The pseudo-code of the BV-LOF approach is presented in Algorithm 1. For each ensemble iteration, the size of the feature subset (
R) is determined randomly in the range between
d/2 and
d-1 as proposed by
Lazarevic & Kumar (2005), where
d is the dimension of the dataset. After that, a set of features
Si with size
R is selected without replacement and these features are used to produce a lower-dimensional representation
Di of the dataset
D. The resulting data representation
Di has a lower dimensionality, but it has the same number of instances as the original dataset
D. BV-LOF feeds the LOF algorithm with different data representations
Di for each iteration of the ensemble.
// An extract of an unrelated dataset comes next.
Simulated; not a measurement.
{"formula": "Pd2AuSn4", "space_group": "C2/m", "property": "optical response and colour of a metal", "method": {"name": "r²SCAN", "program": "dft", "known_error": "In our tests on 21 metals, its reflectance near 633 nm missed the measured one by 4 percentage points in the median, but by 19 to 28 in copper, TiN and AuAl₂, and in an earlier test by 38 in VN."}, "notes": ["The spectrum is that of independent particles, without local fields or spin–orbit coupling. The free electrons' damping isn't calculated, but taken as 0.1 eV. The transitions between bands are smeared by 0.1 eV, and their lifetimes, which would smooth peaks and dips, are left out.", "A reflectance is a flat surface's at normal incidence, and the colour is that of its mirror reflection in daylight. They and ε are means over polarisations. The film is free-standing and has that mean ε, and the sunlight is AM1.5G. The sphere is far smaller than the wavelength, and a value for a range is a mean over photon energy.", "The lowest plasmon is taken as the first energy at which ε₁ rises through zero with an ε₂ under 2, or under 5 if that zero is sharp. The strongest peak of energy loss can lie far higher. Over 8 eV ε₁ often grazes zero, so the plasmon can be many eV wide, and another zero could have counted. Its energy hasn't been tested against measurement."], "structure": {"cell": {"a": 13.089, "b": 4.023, "c": 6.699, "beta": 118.55}, "sites": [["Pd", "4i", 0.2518, 0, 0.2919], ["Au", "2a", 0, 0, 0], ["Sn", "4i", 0.1043, 0, 0.4749], ["Sn", "4i", 0.3593, 0, 0.0339]], "relaxed_in": "r²SCAN", "starting_structure": "a calculated one from the Alexandria database"}, "values": {"unscreened_plasma_energy_of_free_electrons_eV": 6.07, "least_unscreened_plasma_energy_over_polarisations_eV": 4.68, "polarisation_of_plasmon_and_onset": "in the direction in which the crystal conducts best", "lowest_plasmon_eV": 13.53, "interband_onset_eV": null, "reflectance_percent": {"450 nm": 65, "550 nm": 69, "633 nm": 70, "650 nm": 70}, "permittivity_at_633_nm": {"ε1": -13, "ε2": 25}, "interband_ε2": {"0.5 eV": 67, "0.75 eV": 47, "1 eV": 38, "1.25 eV": 35, "1.5 eV": 32, "2 eV": 24, "3 eV": 11, "5 eV": 5.2}, "plasmonic_quality_−ε1/ε2_at_633_nm": 0.53, "colour_CIELAB": {"L*": 86, "a*": 0, "b*": 3, "C*": 3}, "sunlight_absorbed_by_an_opaque_piece_percent": 29, "daylight_through_a_10_nm_film_percent": 19, "width_of_hyperbolic_range_eV": 0.0, "absorption_of_a_small_sphere_in_water_um2_per_um3": {"400 to 700 nm": 14, "700 to 1350 nm": 3.4}, "mean_interband_ε2_from_800_to_2500_nm": 42}, "ground_state": {"method": "r²SCAN", "program": "dft", "energy_above_hull_meV_per_atom": 49, "magnetic_order": "none"}, "notes_on_the_results": {"notes": ["The free electrons' plasma energy is 6.07 eV (7.1 along b, 6.2 at 18° from c and 4.7 at 46° from a). The plasmon is given for light polarised in the direction in which the crystal conducts best. With the transitions between bands, the lowest plasmon lies at 13.53 eV, where that polarisation's ε₁ rises through zero and ε₂, with the free electrons' part, is 1.1.", "For light polarised in the direction in which the crystal conducts best, the ε₂ of the transitions between bands is already over 1 at 0.3 eV, the lowest energy that is looked at, so no onset is given. A clear window, in which it stays under 1 just above the plasmon, is looked for only where the plasmon lies under 5 eV.", "At 633 nm, depending on the polarisation, the reflectance runs from 65 to 74%, a contrast of 10 points by the unrounded values.", "The absorption of a small sphere of it in water has no strong, clear peak between 0.5 and 5 eV, but rises to 103 μm² per μm³ by 5 eV. The sphere's plasmon needs ε₁ near −3.5 and a small ε₂.", "From 0.91 eV to 1.12 eV, ε₁ is negative for one polarisation and positive for another. But to count as hyperbolic it has to be larger in size than ε₂ in both, and no such range is 0.05 eV wide. Within that stretch it comes nearest at 1.00 eV, where ε is −42 + 40i along b and 3.6 + 42i at 40° from a.", "The remaining notes are on the crystal's structure and ground state.", "The crystal lies 49 meV per atom above another structure of this formula, one built by analogy with a form of Ni₂AuSn₄, in space group R-3m."]}, "run_times": {"this_property": ["r²SCAN single point with independent-particle optics (7 atoms, 384 k-points, 113 bands, k·p interpolation between the k-points): 3.9 min on 4 vCPUs (Intel Xeon)."]}}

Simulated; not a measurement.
{"subject": "Segregation of Cl in place of Al to the Σ3 (112)[1-10] symmetric tilt boundary of IrAl (CsCl type)", "series": ["Guests in place of Al at the Σ3 (112)[1-10] symmetric tilt boundary of IrAl (CsCl type), in which the guest changes", "Cl in place of Al at the grain boundaries of IrAl (CsCl type), in which the boundary changes"], "method": "Plane-wave PAW r²SCAN, at a cutoff of 570 eV, with no spin–orbit coupling, zero-point energy or entropy. The periodic cell has 160 sites and one guest for every 0.88 nm² of the boundary, 9.9 Å from its images. Its size is fixed, and its second boundary, whose atoms are held, is 12.4 Å away. The learned potential PET-MAD proposed forms at the boundary from 30 starts. r²SCAN relaxed 3 of those forms, mostly the likeliest to be lowest. The perfect crystal, in a cell of 128 sites, was searched likewise. Throughout, the perfect crystal included, the guest replaces one Al atom. It may prefer another sort of site, which isn't compared here. A guest beside a vacancy wasn't tried, and a large one may lie lower there. Relaxations ran to 0.015 eV/Å, looser than the program's default, on 4 k-points with a Gaussian smearing of 0.25 eV. Each energy is a single point on 27 k-points, at a smearing of 0.15 eV, with a search for lower electronic states, extrapolated to no smearing. In those the program solves a few k-points and interpolates to the rest, which isn't its default, and the search's trials take a coarser mesh. The other cells' meshes are about as dense. The other methods are such single points on r²SCAN's lowest structures, scaled to their own volume of IrAl: PBEsol (390 eV, lengths × 0.9984) and RPBE (390 eV, lengths × 1.0128). Neighbours are an element's atoms up to 1.25 times as far as its nearest. A segregation energy is a form's energy less that of the guest's lowest form in the perfect crystal, so a negative one means that the boundary binds it. Whether the guest would dissolve or precipitate isn't tested.", "known_errors": "In our tests on 6 cases in conducting compounds, twice the area moved the lowest segregation energy by 0.03 eV on average (3% of the mean size, and at most 0.05 eV), and the change in the work of separation by 0.02 eV on average (2% of the mean size, and at most 0.03 eV). Harder searches on other potentials found a form over 0.05 eV lower, in the bulk or at the boundary, in 1 of 20 random cases, and on the faces in 1 of 20. The wider cells were of NiAl, RuAl and TiN, the searches were in those, ZrN and TaN, and neither had a silicide or an antisite.", "lab_check": "Too few measurements could be compared to pass or fail our segregation energies in conducting compounds. Against the only one, a loosely measured free energy in NiAl, r²SCAN bound the guest too strongly, by 438% of the measured size.", "clean_boundary": {"method": "r²SCAN", "crystal": "CsCl type", "sigma": 3, "disorientation_deg": 60.0, "energy_J_m2": 0.603, "excess_volume_A": 0.17, "work_of_separation_J_m2": 4.16, "roomiest_hole_radius_A": 1.9, "roomiest_hole_radius_in_the_bulk_A": 1.67, "repeat_in_coincidence_cells": 1, "found_by": "A search of 1,282 trials on interatomic potentials, ranked by the learned PET-MAD, varied the grains' slide, the boundary's number of atoms and its repeat, at the crystal's composition. r²SCAN relaxed the lowest candidates, and this is the lowest of those that ended soundly, or the simplest that ties with it."}, "in_the_perfect_crystal": [{"form": "in place of Al", "r²SCAN": {"site_without_the_guest": {"neighbours": "8 Ir at a mean 2.59 Å and 6 Al at a mean 2.99 Å", "Voronoi_volume_A3": 13.4}, "guest_to_neighbours_A": {"Ir": [2.71, 2.71, 2.71, 2.71, 2.71, 2.71, 2.71, 2.71], "Al": [2.97, 2.97, 2.97, 2.97, 2.97, 2.97]}, "guest_Voronoi_volume_A3": 14.7, "largest_move_of_the_host_A": 0.12, "guest_Bader_charge_e": -0.51}}], "at_the_boundary": [{"form": "in place of Al, 1.3 Å from the plane", "such_places_per_nm2": 9.11, "r²SCAN": {"site_without_the_guest": {"neighbours": "7 Ir at a mean 2.60 Å and 6 Al at a mean 2.94 Å", "Voronoi_volume_A3": 13.9}, "guest_off_that_site_A": 0.59, "guest_to_neighbours_A": {"Al": [2.24], "Ir": [2.45, 2.48, 2.86, 2.88, 2.95]}, "guest_Voronoi_volume_A3": 15.3, "largest_move_of_the_host_A": 0.3, "guest_Bader_charge_e": -0.67, "segregation_energy_eV": -1.34}}, {"form": "in place of Al, on the plane (the roomiest site)", "such_places_per_nm2": 4.56, "r²SCAN": {"site_without_the_guest": {"neighbours": "8 Ir at a mean 2.65 Å and 6 Al at a mean 3.04 Å", "Voronoi_volume_A3": 14.3}, "guest_off_that_site_A": 0.86, "guest_to_neighbours_A": {"Ir": [2.34, 2.34, 2.72, 2.84, 2.84], "Al": [2.44, 2.45]}, "guest_Voronoi_volume_A3": 15.2, "largest_move_of_the_host_A": 0.3, "guest_Bader_charge_e": -0.69, "segregation_energy_eV": -0.64}}, {"form": "in place of Al, 1.7 Å from the plane (the tightest site)", "such_places_per_nm2": 9.11, "r²SCAN": {"site_without_the_guest": {"neighbours": "8 Ir at a mean 2.60 Å and 6 Al at a mean 3.00 Å", "Voronoi_volume_A3": 13.5}, "guest_off_that_site_A": 0.77, "guest_to_neighbours_A": {"Ir": [2.29, 2.38, 2.4, 2.7], "Al": [2.49, 2.86, 2.87]}, "guest_Voronoi_volume_A3": 14.5, "largest_move_of_the_host_A": 0.32, "guest_Bader_charge_e": -0.57, "segregation_energy_eV": -0.23}}], "lowest_form": {"segregation_energy_eV": {"r²SCAN": -1.34, "PBEsol": -0.99, "RPBE": -0.99}, "agreement": "The methods agree on the sign. In r²SCAN, PBEsol and RPBE the boundary binds the guest. They span 0.35 eV, or 26% of the largest."}, "cohesion": {"method": "The cell is parted at the weakest cut that was found for the clean boundary (others may be as weak) by 13 Å of vacuum, with a dipole correction, and relaxed. The change in the work of separation is the guest's energy on the faces less that in its lowest form at the boundary (Rice and Wang's measure), so a positive one strengthens it and a negative one embrittles it. This is ideal brittle parting, with no plasticity, and it matters only as far as the guest gathers there. r²SCAN relaxed 3 of the potential's forms on the faces.", "lab_check": "Too few measurements could be compared to pass or fail our changes to cohesion in conducting compounds. r²SCAN had the right sign for 0 of 2 guests that mechanical tests find to strengthen NiAl's boundaries, or for 2 of 2 with the guest left where the cut finds it. No other compound was checked.", "with_the_guest_in_its_lowest_form_on_or_just_under_either_face": {"form": "1.8 Å beyond the outermost plane of a face that ends in Al and Ir, with one Al site left empty 2.2 Å away", "r²SCAN": {"site_without_the_guest": {"neighbours": "5 Ir at a mean 2.58 Å and 3 Al at a mean 2.93 Å"}, "guest_off_that_site_A": 2.22, "guest_to_neighbours_A": {"Ir": [2.23]}, "largest_move_of_the_host_A": 0.18, "guest_Bader_charge_e": -0.45, "change_in_work_function_eV": 0.45, "segregation_energy_eV": -5.56}, "change_in_work_of_separation_eV_per_guest": {"r²SCAN": -4.22, "PBEsol": -3.65, "RPBE": -4.09}, "at_this_coverage": {"r²SCAN": {"J_m2": -0.77, "percent_of_the_clean_work": -18.5}}, "agreement": "The methods agree on the sign. In r²SCAN, PBEsol and RPBE it lowers the work of separation of the boundary. They span 0.57 eV, or 14% of the largest."}, "with_the_guest_left_where_that_cut_finds_it": "the same form"}, "structure": {"about": "The lowest form at the boundary, relaxed in r²SCAN, in Å, from the guest outwards. The boundary is normal to z.", "cell": [[8.467, 5.185, 0.0], [-8.467, 5.185, 0.0], [0.0, 0.0, 24.784]], "atoms": "Cl 0.00 0.00 0.00; Al -0.26 0.18 2.22; Ir 2.16 -0.72 0.89; Ir -0.24 -2.40 -0.57; Ir -2.62 -0.70 0.89; Ir 1.99 1.12 -1.75; Al 1.96 1.95 0.82; Ir -0.20 2.89 -0.55; Al 1.93 -1.48 -1.70; Ir -0.20 -0.67 -2.99; Ir -2.35 1.12 -1.71; Al -2.35 1.92 0.80; Al -2.33 -1.45 -1.66; Ir -0.21 -2.41 2.23; Al -0.20 1.92 -2.88; Ir -0.21 2.79 2.17; Al 1.89 -3.28 0.83; Ir 1.89 1.07 3.34; Al -2.31 -3.26 0.83; Al 4.06 0.24 -0.52; Al 1.90 -1.51 3.33; Ir -2.34 1.08 3.35; Al -2.33 -1.51 3.32; Al -0.21 -3.24 -2.94; Al 1.91 3.69 -1.68; Al -4.47 0.24 -0.52; Al 1.91 0.23 -4.14; Al 4.07 0.23 2.18; Al -2.31 3.69 -1.67; Ir -0.22 -0.64 4.62; Ir 4.03 -2.35 -0.54; Al -2.31 0.24 -4.13; Al -0.22 1.95 4.57; Al -0.21 -4.97 -0.52; Al -4.50 0.23 2.18; Ir -4.44 -2.35 -0.54; Ir 4.05 -0.64 -2.97; Ir 1.93 -2.37 -4.17; Ir 4.04 -2.36 2.20; Al 1.89 3.67 3.33; Ir -2.34 -2.37 -4.16; Al 4.02 1.96 -2.93; Ir -4.45 -0.64 -2.97; Ir 1.90 2.84 -4.18; Ir -0.20 4.55 -2.97; Al -0.22 -4.99 2.16; Al -2.32 3.67 3.32; Ir -0.20 1.11 -5.38; Ir -4.47 -2.38 2.22; Ir -2.31 2.83 -4.17; Al -0.21 -1.49 -5.36; Al -0.22 -3.24 4.59; Al -4.41 1.95 -2.92; Al 1.90 0.23 5.79; Ir 4.02 -0.64 4.62; Ir 6.13 -0.66 0.84; Al -2.33 0.23 5.79; Al 4.01 1.95 4.58; Ir -4.45 -0.64 4.62; Ir 6.14 1.09 -1.72; Ir -0.21 4.55 4.61; Al -0.20 3.69 -5.38; Ir 1.90 -2.36 5.81; Al -4.45 1.95 4.58; Ir -6.59 -0.66 0.84; Ir -2.33 -2.37 5.81; Ir 1.90 2.82 5.81; Ir -0.20 -4.08 -5.38; Ir 4.02 1.10 -5.38; Ir -6.55 1.10 -1.72; Ir -2.33 2.82 5.81; Al 4.04 -1.49 -5.38; Ir 1.91 -0.62 -6.59; Ir -2.32 -0.62 -6.59; Ir -4.43 1.10 -5.38; Ir 6.13 1.07 3.37; Ir -0.22 1.10 7.02; Al -4.44 -1.49 -5.38; Al 1.91 1.97 -6.60; Al -0.22 -1.50 7.03; Al -2.32 1.97 -6.60; Al 6.15 0.24 -4.15; Ir -6.56 1.07 3.38; Al 1.91 -3.22 -6.60; Al -2.33 -3.22 -6.60; Al -6.55 0.24 -4.15; Al -0.21 0.25 -7.82; Al -0.21 3.69 7.03; Ir -0.21 -4.09 7.03; Ir -0.21 -2.35 -7.79; Ir 4.02 1.10 7.03; Al 4.02 -1.50 7.03; Ir -0.21 2.84 -7.80; Ir -4.45 1.10 7.03; Al 6.13 0.23 5.80; Al -4.45 -1.49 7.03; Ir 1.90 -0.62 8.24; Ir -2.33 -0.62 8.24; Al 1.90 1.96 8.25; Al -6.56 0.23 5.80; Al -2.33 1.96 8.25; Al 4.02 0.25 -7.82; Al -4.44 0.25 -7.82; Ir 6.15 -0.62 -6.60; Al 1.90 -3.22 8.26; Ir 4.03 -2.35 -7.80; Al -2.33 -3.22 8.25; Al -0.21 -4.93 -7.83; Ir -4.44 -2.35 -7.80; Ir 1.91 1.12 -9.05; Ir -6.56 -0.62 -6.61; Al 1.91 -1.48 -9.07; Ir -2.32 1.12 -9.05; Al -0.21 0.25 9.47; Al -2.32 -1.48 -9.07; Ir -0.21 -2.35 9.45; Ir -0.21 2.84 9.44; Al 1.91 3.70 -9.07; Al -2.32 3.70 -9.07; Ir -0.21 -0.60 -10.20; Al 4.02 0.25 9.47; Ir 6.14 -0.63 8.25; Al -0.21 2.01 -10.23; Al -4.45 0.25 9.47; Ir 4.02 -2.35 9.44; Ir -6.56 -0.62 8.25; Al -0.21 -4.94 9.48; Ir -4.45 -2.35 9.44; Al -0.21 -3.18 -10.23; Ir 1.91 1.12 10.70; Ir 4.02 -0.60 -10.20; Ir 6.14 1.12 -9.05; Al 1.91 -1.48 10.73; Ir -2.33 1.12 10.70; Al -2.33 -1.48 10.73; Ir -4.44 -0.60 -10.20; Al 4.02 2.00 -10.23; Ir -0.21 4.58 -10.20; Ir -6.56 1.12 -9.05; Al -4.44 2.01 -10.23; Al 1.91 3.70 10.73; Al -2.33 3.70 10.73; Al 1.91 0.29 -11.57; Al -2.33 0.29 -11.57; Ir -0.21 -0.60 11.85; Ir 1.91 -2.30 -11.57; Ir -2.33 -2.30 -11.57; Al -0.21 2.01 11.88; Ir 1.91 2.88 -11.57; Ir -2.33 2.88 -11.57; Al -0.21 -3.18 11.88; Ir 6.14 1.12 10.70; Ir 4.02 -0.60 11.85; Ir -6.56 1.12 10.70; Ir -4.44 -0.60 11.85; Al 4.02 2.00 11.88; Ir -0.21 4.58 11.85; Al -4.44 2.01 11.88; Al 6.14 0.29 -11.57; Al -6.56 0.29 -11.57"}, "run_times": ["relaxations with the learned potential PET-MAD, which propose the guest's sites, 3 runs (128 to 160 atoms): 36 to 222 s each on 16 vCPUs (AMD EPYC, Intel Xeon).", "r²SCAN relaxation, 7 runs (128 to 160 atoms): 139 to 555 s each on 8 vCPUs (AMD EPYC, Intel Xeon).", "r²SCAN single point, with a search for lower electronic states, in the DFT code (128 atoms): 34 s on one H200.", "r²SCAN single point, with a search for lower electronic states, in the DFT code, 5 runs (128 to 160 atoms): 317 to 1,239 s each on 16 vCPUs (AMD EPYC).", "PBEsol stresses of the perfect crystal, for its lattice, in the DFT code (2 atoms): 8 s on 16 vCPUs (AMD EPYC).", "PBEsol single point, with a search for lower electronic states, in the DFT code, 2 runs (128 to 160 atoms): 86 to 387 s each on 16 vCPUs (AMD EPYC).", "PBEsol single point, with a search for lower electronic states, in the DFT code, 3 runs (128 to 160 atoms): 17 to 39 s each on one H200.", "RPBE stresses of the perfect crystal, for its lattice, in the DFT code (2 atoms): 8 s on 16 vCPUs (AMD EPYC).", "RPBE single point, with a search for lower electronic states, in the DFT code, 2 runs (128 to 160 atoms): 104 to 390 s each on 16 vCPUs (AMD EPYC, Intel Xeon).", "RPBE single point, with a search for lower electronic states, in the DFT code, 4 runs (128 to 160 atoms): 19 to 26 s each on one H200.", "r²SCAN single point, with a search for lower electronic states, in the DFT code, 2 runs (160 atoms): 49 to 74 s each on one H100.", "r²SCAN relaxation, 2 runs (160 atoms): 16 to 20 s each on one H200.", "r²SCAN relaxation, 3 runs (160 atoms): 426 to 634 s each on 16 vCPUs (AMD EPYC).", "PBEsol single point, with a search for lower electronic states, in the DFT code (160 atoms): 28 s on one H100."]}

The LOF algorithm is run 100 times with different size of neighborhood (
k) parameter settings (from 1 to 100 by an increment of 1). The LOF algorithm returns a vector having labels for all the instances in the dataset. Totally, 100 output vectors are generated with respect to 100 different
k values. After that, these vectors are combined by an inner majority voting mechanism to produce a result set with a unique label for each instance. The instances that are considered as outliers by LOF are marked with -1 and the inliers are labeled as 1. If the majority of the output vectors mark an instance as outlier then it is assigned as an outlier for the corresponding subset. Otherwise, the result of the inner ensemble becomes 1, which indicates that this instance is an inlier. After all the subsets (totally
T subsets) have their own ensemble output vectors, outer majority voting is applied to get a final output vector in the same way.